Hi there. In this education post, I cover the topic about the existence of unfair tests that students face.
The motivation behind this post was based on recent stories and experiences from high school students from my work in educational services. I also provide some of my own experiences as a former math student.
Tests & Exams Can Contain Anything
When it comes to tests and exams I do have mixed thoughts on it. Tests are one way to determine where the student is at in terms of knowledge, skill, memory and/or understanding. There are some people who are good test takers and there are some who are not great test takers. Some tests are all multiple choice, some have are short answer tests, some require essay writing on the spot and there are some tests that contain a mixture. For large class sizes in the hundreds, tests in the multiple choice format with scantron sheets to fill in bubbles are common as they are time efficient.
Test and exams can be unpredictable in terms of content. The questions in theory should contain topics that were covered in class. This would be fair. There may be a few challenging extension type questions that require some creative out of the box thinking to solve problems.
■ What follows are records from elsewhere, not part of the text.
Calculated properties

DFT-PBE run on CuInPI(11-20) surface (space group R3m, rhombohedral), 10.3 Å thick film (remark: doubtful: it includes the strain energy of another functional's geometry) finished: surface energy = 0.33 J m⁻²
DFT (LDA) run on alpha-quartz GeO2(0001) surface, 5.7 Å thick film finished: E_vac − E_VBM = 8.44 eV
DFT-PBE run on LaBi3(111) surface (space group Pm-3m, cubic), 11.6 Å thick film finished: work function Φ = 3.84 eV
DFT (LDA) run on CaCdSn2O6 (space group R3) finished: harmonic average of the effective mass of holes over crystal directions = 2.326 mₑ
DFT-PBEsol run on Pt3TeSe3S2 (space group R3, rhombohedral) finished: formation energy from the elements = -0.39 eV/atom
SevenNet-0 (machine-learned potential) run on hexagonal ZnS, neutral S-site vacancy, 36-atom cell, Zn-rich growth conditions finished: formation energy = 2.44 eV
DFT-PBEsol run on ordered Ga1.5Al0.5O3 (space group R3, rhombohedral), neutral Al-site vacancy, 40-atom simulation cell, with respect to the elemental phases finished: formation energy = 12.34 eV
PBE0@PBE run on 3C-AlN(110) surface, 9.3 Å thick film finished: calculated energy band gap = 4.65 eV; vs experiment: bulk AlN (zinc blende, F-43m): band gap 5.34 eV (indirect)
DFT-r2SCAN run on ordered In0.25Ga0.25Al0.5N (space group P-42m, tetragonal), Ge replacing Ga, +1% biaxial strain in the (001) plane, 1/4 doping finished: calculated widest DOS gap near the Fermi level EF = 2.223 eV, calculated HOMO-LUMO gap = 0.000 eV
DFT-PBE run on Te, (0001)-oriented film, ~14 Å thick, outermost Te replaced by S (remark: doubtful) finished: mean nearest-neighbour distance = 2.597 Å, substituent–host nearest-neighbor distance in the film = 2.362 Å
revPBE run on RuCoPtNi (space group P4mm, tetragonal), Cu replacing Co, 25% Cu substitution finished: degree of spin polarisation around EF = -9.95 %
HSE06@PBE run on CdTeMoO6 (space group P-421m, tetragonal), 2D sheet, 2L finished: CBM depth below vacuum = 4.29 eV
DFT-PBEsol run on Au3Li(111) surface (space group Pm-3m, cubic), 9.2 Å thick film finished: work function Φ = 4.72 eV
DFT-PBEsol run on ordered Sc0.875Al0.125N (space group C2/m, monoclinic), neutral N-site vacancy (site 3 of 4), 32-atom host supercell finished: average outward breathing displacement of the defect's nearest neighbours = 0.072 Å, maximum host-atom displacement = 0.083 Å
DFT-PBE run on VNiSi (space group F-43m, cubic) finished: incompressibility = 170 GPa
WC run on B2 LiMg (space group Pm-3m) finished: D(E) averaged from about 0.4 eV below to about 0.4 eV above EF = 0.419 states/eV per atom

First-principles data

1. monoclinic GaScN2 in C2/m, no. 12: SevenNet-0 (machine-learned potential) frequency of the lowest Γ-point optical mode (negative values denote imaginary frequencies) 112.2 1/cm
2. CaC4Se4 in I41/amd: BEEF-vdW frequency of the lowest Γ-point optical mode (negative values denote imaginary frequencies) -37.29 1/cm
3. Ta3Cr2 in I4/mmm: PET-OMat-S (machine-learned potential) frequency of the lowest Γ-point optical mode (negative values denote imaginary frequencies) 63.68 1/cm
4. tetragonal Sc2PtAg in P4/mmm, no. 123: PET-OMat-S (machine-learned potential) frequency of the lowest Γ-point optical mode (negative values denote imaginary frequencies) 71.60 1/cm
5. tetragonal ZrHfZn in I4mm, no. 107, in the unit cell of ZrTiZn: DFT-r2SCAN frequency of the lowest Γ-point optical mode (negative values denote imaginary frequencies) 149.0 1/cm
6. monoclinic SOCl2 in P2_1/m, no. 11, pressure: 1 GPa: rVV10 frequency of the lowest Γ-point optical mode (negative values denote imaginary frequencies) 52.58 1/cm
7. orthorhombic TaTiCN in Imm2, no. 44: MACE-MPA-0 (machine-learned potential) frequency of the lowest Γ-point optical mode (negative values denote imaginary frequencies) 134.3 1/cm
8. trigonal Al3P2As in P3m1, no. 156, pressure: 3 GPa: DFT-PBEsol frequency of the lowest Γ-point optical mode (negative values denote imaginary frequencies) 70.89 1/cm, lattice thermal conductivity (κxx + κyy + κzz)/3 at 300 K 44.82 W/(m K), lattice thermal conductivity perpendicular to the c axis at 300 K 50.18 W/(m K), lattice thermal conductivity κL along c at 300 K 34.10 W/(m K), κl,avg (300 K, no isotope scattering) 44.82 W/(m K)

Maybe the hard questions are there to limit the number of A+ students.
Review Questions May Not Be Helpful
I had a recent case where a student mentioned that the review questions as final exam prep were not actually related to the final exam. She claimed that the math final exam contained topics that were not related to class. There are a few possibilities with this case. The teacher that taught the (math) course may not have written the final exam. It could be a department head person that may have written the final exam for all teachers teaching the math course. There is a chance that the review package and course contents are not closely related to course objectives. There is also the case where a final exam was made to be insanely difficult to test students on how they manage stress and how they manage unusual questions. Even if a final exam does end up being up different to a review package student should definitely use the review package for final exam preparations.
Graded On A Curve
In the event that most or all students performed poorly on a test or exam, scores may be adjusted or graded on a curve. If an average math test score is at a 45% from 30 people where 18 people failed the teacher may bump everyone's score by 20%. Students may receive their grades depending on how they do relative to their peers. The best mark may get A+, the next 5 people get As (85%) or A- (80%) and so on. You never really know what goes on behind the scenes when it comes to grading. Students do benefit from being graded on a bell curve but should not rely on it.